▶ **Requirement**
Provide the material again, with every line intact and exact.

(Dataset content)

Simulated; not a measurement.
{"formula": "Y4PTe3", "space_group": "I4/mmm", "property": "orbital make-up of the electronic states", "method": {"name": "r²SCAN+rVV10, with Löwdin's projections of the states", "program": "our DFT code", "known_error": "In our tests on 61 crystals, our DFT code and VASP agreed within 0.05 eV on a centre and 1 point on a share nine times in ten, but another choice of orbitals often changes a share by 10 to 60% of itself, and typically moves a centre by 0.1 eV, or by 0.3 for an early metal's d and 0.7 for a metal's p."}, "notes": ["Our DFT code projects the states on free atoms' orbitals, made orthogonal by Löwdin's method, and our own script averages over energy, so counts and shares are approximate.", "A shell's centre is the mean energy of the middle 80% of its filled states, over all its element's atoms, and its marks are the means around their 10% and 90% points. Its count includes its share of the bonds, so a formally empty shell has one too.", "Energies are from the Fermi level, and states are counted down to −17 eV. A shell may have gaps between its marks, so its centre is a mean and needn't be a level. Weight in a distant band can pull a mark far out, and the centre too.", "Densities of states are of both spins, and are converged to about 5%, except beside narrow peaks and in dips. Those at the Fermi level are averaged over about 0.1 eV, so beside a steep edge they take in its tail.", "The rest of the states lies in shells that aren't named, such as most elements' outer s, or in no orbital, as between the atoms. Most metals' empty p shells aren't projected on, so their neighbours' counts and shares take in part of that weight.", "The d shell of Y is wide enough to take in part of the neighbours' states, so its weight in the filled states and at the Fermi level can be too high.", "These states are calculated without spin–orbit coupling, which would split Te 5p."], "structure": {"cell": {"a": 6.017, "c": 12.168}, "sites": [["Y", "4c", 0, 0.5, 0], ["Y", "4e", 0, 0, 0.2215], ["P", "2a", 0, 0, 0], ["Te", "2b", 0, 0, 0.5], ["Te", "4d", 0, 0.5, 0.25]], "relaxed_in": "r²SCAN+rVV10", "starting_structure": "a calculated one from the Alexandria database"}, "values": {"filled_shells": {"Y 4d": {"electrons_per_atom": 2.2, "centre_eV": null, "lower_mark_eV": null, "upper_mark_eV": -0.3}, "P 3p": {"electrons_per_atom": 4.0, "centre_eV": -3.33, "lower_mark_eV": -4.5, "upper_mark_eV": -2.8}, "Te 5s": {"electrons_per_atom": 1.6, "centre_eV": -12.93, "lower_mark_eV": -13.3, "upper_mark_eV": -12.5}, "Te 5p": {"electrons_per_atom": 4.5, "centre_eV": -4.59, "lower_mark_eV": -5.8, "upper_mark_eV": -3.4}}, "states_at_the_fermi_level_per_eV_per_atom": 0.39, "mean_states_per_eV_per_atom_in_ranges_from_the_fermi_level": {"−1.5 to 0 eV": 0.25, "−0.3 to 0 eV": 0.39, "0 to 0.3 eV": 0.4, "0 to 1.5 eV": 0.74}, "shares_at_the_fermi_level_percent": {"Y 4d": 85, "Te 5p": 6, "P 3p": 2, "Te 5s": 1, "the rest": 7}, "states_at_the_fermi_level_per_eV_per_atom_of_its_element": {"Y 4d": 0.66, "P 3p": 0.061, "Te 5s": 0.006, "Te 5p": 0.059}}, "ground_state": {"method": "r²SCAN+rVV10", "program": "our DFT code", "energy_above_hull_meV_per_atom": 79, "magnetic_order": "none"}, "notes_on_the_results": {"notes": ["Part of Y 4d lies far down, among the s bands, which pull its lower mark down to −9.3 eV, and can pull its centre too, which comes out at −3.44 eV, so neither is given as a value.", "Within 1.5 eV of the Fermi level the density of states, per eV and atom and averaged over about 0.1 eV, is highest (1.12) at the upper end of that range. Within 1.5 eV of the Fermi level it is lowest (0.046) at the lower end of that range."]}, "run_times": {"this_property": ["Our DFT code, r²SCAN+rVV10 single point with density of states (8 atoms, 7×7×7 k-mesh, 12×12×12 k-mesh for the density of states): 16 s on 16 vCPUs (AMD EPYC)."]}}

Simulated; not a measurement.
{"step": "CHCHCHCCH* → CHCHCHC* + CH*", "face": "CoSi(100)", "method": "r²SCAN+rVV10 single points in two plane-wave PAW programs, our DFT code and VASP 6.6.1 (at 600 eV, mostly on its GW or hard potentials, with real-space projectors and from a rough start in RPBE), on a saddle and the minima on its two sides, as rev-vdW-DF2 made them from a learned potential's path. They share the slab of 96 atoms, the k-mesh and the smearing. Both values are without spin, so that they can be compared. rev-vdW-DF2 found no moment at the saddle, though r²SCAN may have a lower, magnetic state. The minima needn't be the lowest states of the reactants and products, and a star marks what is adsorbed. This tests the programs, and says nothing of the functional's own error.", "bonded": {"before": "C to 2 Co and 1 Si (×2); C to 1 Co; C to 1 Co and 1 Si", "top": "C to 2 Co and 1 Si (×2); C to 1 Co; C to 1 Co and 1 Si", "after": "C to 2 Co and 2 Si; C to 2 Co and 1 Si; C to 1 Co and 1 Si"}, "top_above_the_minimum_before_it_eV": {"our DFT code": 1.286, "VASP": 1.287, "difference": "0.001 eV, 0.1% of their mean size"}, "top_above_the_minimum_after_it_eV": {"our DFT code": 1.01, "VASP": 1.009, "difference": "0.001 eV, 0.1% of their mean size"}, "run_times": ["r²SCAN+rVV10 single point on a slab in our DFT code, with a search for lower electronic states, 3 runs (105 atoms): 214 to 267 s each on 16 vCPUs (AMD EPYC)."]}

(End Dataset content)

▶ **Exercise response**
Simulated; not a measurement.
{"formula": "Y4PTe3", "space_group": "I4/mmm", "property": "orbital make-up of the electronic states", "method": {"name": "r²SCAN+rVV10, with Löwdin's projections of the states", "program": "our DFT code", "known_error": "In our tests on 61 crystals, our DFT code and VASP agreed within 0.05 eV on a centre and 1 point on a share nine times in ten, but another choice of orbitals often changes a share by 10 to 60% of itself, and typically moves a centre by 0.1 eV, or by 0.3 for an early metal's d and 0.7 for a metal's p."}, "notes": ["Our DFT code projects the states on free atoms' orbitals, made orthogonal by Löwdin's method, and our own script averages over energy, so counts and shares are approximate.", "A shell's centre is the mean energy of the middle 80% of its filled states, over all its element's atoms, and its marks are the means around their 10% and 90% points. Its count includes its share of the bonds, so a formally empty shell has one too.", "Energies are from the Fermi level, and states are counted down to −17 eV. A shell may have gaps between its marks, so its centre is a mean and needn't be a level. Weight in a distant band can pull a mark far out, and the centre too.", "Densities of states are of both spins, and are converged to about 5%, except beside narrow peaks and in dips. Those at the Fermi level are averaged over about 0.1 eV, so beside a steep edge they take in its tail.", "The rest of the states lies in shells that aren't named, such as most elements' outer s, or in no orbital, as between the atoms. Most metals' empty p shells aren't projected on, so their neighbours' counts and shares take in part of that weight.", "The d shell of Y is wide enough to take in part of the neighbours' states, so its weight in the filled states and at the Fermi level can be too high.", "These states are calculated without spin–orbit coupling, which would split Te 5p."], "structure": {"cell": {"a": 6.017, "c": 12.168}, "sites": [["Y", "4c", 0, 0.5, 0], ["Y", "4e", 0, 0, 0.2215], ["P", "2a", 0, 0, 0], ["Te", "2b", 0, 0, 0.5], ["Te", "4d", 0, 0.5, 0.25]], "relaxed_in": "r²SCAN+rVV10", "starting_structure": "a calculated one from the Alexandria database"}, "values": {"filled_shells": {"Y 4d": {"electrons_per_atom": 2.2, "centre_eV": null, "lower_mark_eV": null, "upper_mark_eV": -0.3}, "P 3p": {"electrons_per_atom": 4.0, "centre_eV": -3.33, "lower_mark_eV": -4.5, "upper_mark_eV": -2.8}, "Te 5s": {"electrons_per_atom": 1.6, "centre_eV": -12.93, "lower_mark_eV": -13.3, "upper_mark_eV": -12.5}, "Te 5p": {"electrons_per_atom": 4.5, "centre_eV": -4.59, "lower_mark_eV": -5.8, "upper_mark_eV": -3.4}}, "states_at_the_fermi_level_per_eV_per_atom": 0.39, "mean_states_per_eV_per_atom_in_ranges_from_the_fermi_level": {"−1.5 to 0 eV": 0.25, "−0.3 to 0 eV": 0.39, "0 to 0.3 eV": 0.4, "0 to 1.5 eV": 0.74}, "shares_at_the_fermi_level_percent": {"Y 4d": 85, "Te 5p": 6, "P 3p": 2, "Te 5s": 1, "the rest": 7}, "states_at_the_fermi_level_per_eV_per_atom_of_its_element": {"Y 4d": 0.66, "P 3p": 0.061, "Te 5s": 0.006, "Te 5p": 0.059}}, "ground_state": {"method": "r²SCAN+rVV10", "program": "our DFT code", "energy_above_hull_meV_per_atom": 79, "magnetic_order": "none"}, "notes_on_the_results": {"notes": ["Part of Y 4d lies far down, among the s bands, which pull its lower mark down to −9.3 eV, and can pull its centre too, which comes out at −3.44 eV, so neither is given as a value.", "Within 1.5 eV of the Fermi level the density of states, per eV and atom and averaged over about 0.1 eV, is highest (1.12) at the upper end of that range. Within 1.5 eV of the Fermi level it is lowest (0.046) at the lower end of that range."]}, "run_times": {"this_property": ["Our DFT code, r²SCAN+rVV10 single point with density of states (8 atoms, 7×7×7 k-mesh, 12×12×12 k-mesh for the density of states): 16 s on 16 vCPUs (AMD EPYC)."]}}

Simulated; not a measurement.
{"step": "CHCHCHCCH* → CHCHCHC* + CH*", "face": "CoSi(100)", "method": "r²SCAN+rVV10 single points in two plane-wave PAW programs, our DFT code and VASP 6.6.1 (at 600 eV, mostly on its GW or hard potentials, with real-space projectors and from a rough start in RPBE), on a saddle and the minima on its two sides, as rev-vdW-DF2 made them from a learned potential's path. They share the slab of 96 atoms, the k-mesh and the smearing. Both values are without spin, so that they can be compared. rev-vdW-DF2 found no moment at the saddle, though r²SCAN may have a lower, magnetic state. The minima needn't be the lowest states of the reactants and products, and a star marks what is adsorbed. This tests the programs, and says nothing of the functional's own error.", "bonded": {"before": "C to 2 Co and 1 Si (×2); C to 1 Co; C to 1 Co and 1 Si", "top": "C to 2 Co and 1 Si (×2); C to 1 Co; C to 1 Co and 1 Si", "after": "C to 2 Co and 2 Si; C to 2 Co and 1 Si; C to 1 Co and 1 Si"}, "top_above_the_minimum_before_it_eV": {"our DFT code": 1.286, "VASP": 1.287, "difference": "0.001 eV, 0.1% of their mean size"}, "top_above_the_minimum_after_it_eV": {"our DFT code": 1.01, "VASP": 1.009, "difference": "0.001 eV, 0.1% of their mean size"}, "run_times": ["r²SCAN+rVV10 single point on a slab in our DFT code, with a search for lower electronic states, 3 runs (105 atoms): 214 to 267 s each on 16 vCPUs (AMD EPYC)."]}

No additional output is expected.